With Tom Brady unretiring and playing to, I assume, he’s 63 years old, Bruce Arians (who beat Brady to semi-retirement) and the Tampa Bay Buccaneers didn’t need a quarterback this year. But like any club, Arians and company did their due diligence on this quarterback class. And Arians believes the Steelers hit a home run by taking Kenny Pickett in the first round.

Arians joined Ron Cook and Joe Starkey on 93.7 The Fan Wednesday to discuss the Steelers drafting Pickett.

“I liked Kenny Pickett coming out a lot,” Arians told the show. “He was the one pro style quarterback this year who could play right away.”

That tracks with how most of the NFL viewed Pickett. The offense he’s leaving is similar to the one he’s entering, one that asked Pickett to work under center, use playaction, bootlegs, and full-field reads and progressions. It’s why the Steelers are framing things are a true and open competition to be the team’s starter Week One. Pickett will compete with Mason Rudolph and Mitch Trubisky this summer. Pickett is beginning OTAs as the #3 but that’s just a starting point and he’ll have the chance to climb the ladder and has a real shot to be the team’s starter out of the gate, though it’ll have to be earned, not given.

Arians especially liked the way Pickett was coached in college to prepare him for the NFL.

“He was extremely well-coached. Mark Whipple did a great job with that offense. He was in a pro-style offense where he was reading the whole field. Unlike most of these college guys who just read half the field.”

Whipple served as Pitt’s offensive coordinator for most of Pickett’s career before leaving for the Nebraska OC job prior to the Panthers’ bowl game. Arians knows Whipple well, the two serving on the Steelers’ coaching staff from 2004 to 2006 when Whipple was Ben Roethlisberger’s QB coach and Arians the team’s receiver coach. Pitt’s offense wasn’t RPO-heavy like most college systems – or even the Steelers’ 2021 scheme – that allow quarterbacks to make quick, one-look reads, and get the ball out.

While Arians praised Pickett’s smarts, he noted his athleticism, too.

“He’s sneaky quick too. He can run and get out and make plays with his legs more than people give him credit for. You don’t have to run a 4.3 to be agile and be able to run.

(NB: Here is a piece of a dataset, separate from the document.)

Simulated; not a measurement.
{"formula": "CsAg2YCl6", "space_group": "R3", "property": "band gap", "method": {"name": "HSE06, without phonons or spin–orbit coupling, but for the values that name the coupling", "program": "dft", "known_error": "In our tests on 80 compounds of Cu or Ag, HSE06 missed the measured gap by 0.35 eV on average, and was usually too narrow."}, "notes": ["HSE06's band edges were sought on its k-mesh, at points where the ground state's bands lie at or near their edges, and where its own levels pointed to a narrower gap. So a place that symmetry doesn't fix is usually taken from those bands, and is only rough.", "Coordinates of k are in the reciprocal axes of the conventional cell."], "structure": {"cell": {"a": 7.016, "c": 19.463}, "sites": [["Cs", "3a", 0, 0, 0], ["Ag", "3a", 0, 0, 0.2057], ["Ag", "3a", 0, 0, 0.7327], ["Y", "3a", 0, 0, 0.5423], ["Cl", "9b", 0.0022, 0.3474, 0.1386], ["Cl", "9b", 0.136, 0.796, 0.2978]], "relaxed_in": "r²SCAN+rVV10", "starting_structure": "a calculated one from the Alexandria database"}, "values": {"band_gap_eV": 3.88, "gap_type": "indirect", "valence_top_at": "near k = (0, 0, 0.5)", "conduction_bottom_at": "Γ", "least_direct_gap_eV": 3.95, "least_direct_gap_at": "near k = (0, 0, 0.17)", "band_gap_with_spin_orbit_eV": 3.83}, "ground_state": {"method": "r²SCAN+rVV10", "program": "dft", "energy_above_hull_meV_per_atom": 58, "band_gap_eV": 2.89, "magnetic_order": "none"}, "notes_on_the_results": {"notes": ["At their nearest, the two edges' k-points lie 0.16 Å⁻¹ apart.", "The gap with spin–orbit coupling is HSE06's, less the 0.05 eV that the coupling takes from the gap in r²SCAN on this structure."]}, "run_times": {"this_property": ["HSE06 single point with band energies (10 atoms, 50 k-points, bands at 4 k-points): 52 s on 16 vCPUs (Intel Xeon).", "r²SCAN single point, 2 runs (10 atoms): 11 s (50 k-points) and 30 s (162 k-points) on 4 vCPUs (Intel Xeon).", "r²SCAN single point with band energies, 3 runs (10 atoms, 50 k-points): from 14 s (bands at 7 k-points) to 38 s (bands at 41 k-points) on 4 vCPUs (Intel Xeon), summing to 70 s.", "r²SCAN+SOC single point with band energies (10 atoms, 50 k-points, with a search for the band edges over many further k-points): 78 s on 16 vCPUs (Intel Xeon).", "Together these used 42 vCPU-minutes.", "Of these, the runs added for a study of the band edges with spin–orbit coupling (methods run: r²SCAN, r²SCAN+SOC) used 28 vCPU-minutes.", "A calculation may also rest on runs that weren't added for it."]}}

He does a great job of that making plays outside the pocket.”

Pickett certainly proved that “sneakiness” in the ACC Championship Game against Wake Forest with a fake slide for a long touchdown against the Demon Deacons. Pickett ran a healthy 4.73 40 at the Combine and measured a 9.52 RAS Score, a near-top 40 mark of the 800+ quarterbacks since 1987. Granted, quarterbacks have gotten more athletic over time but Pickett’s numbers are impressive. And as Dave Bryan showed, he routinely made plays outside of the pocket, something he’ll do with the Steelers whenever he plays.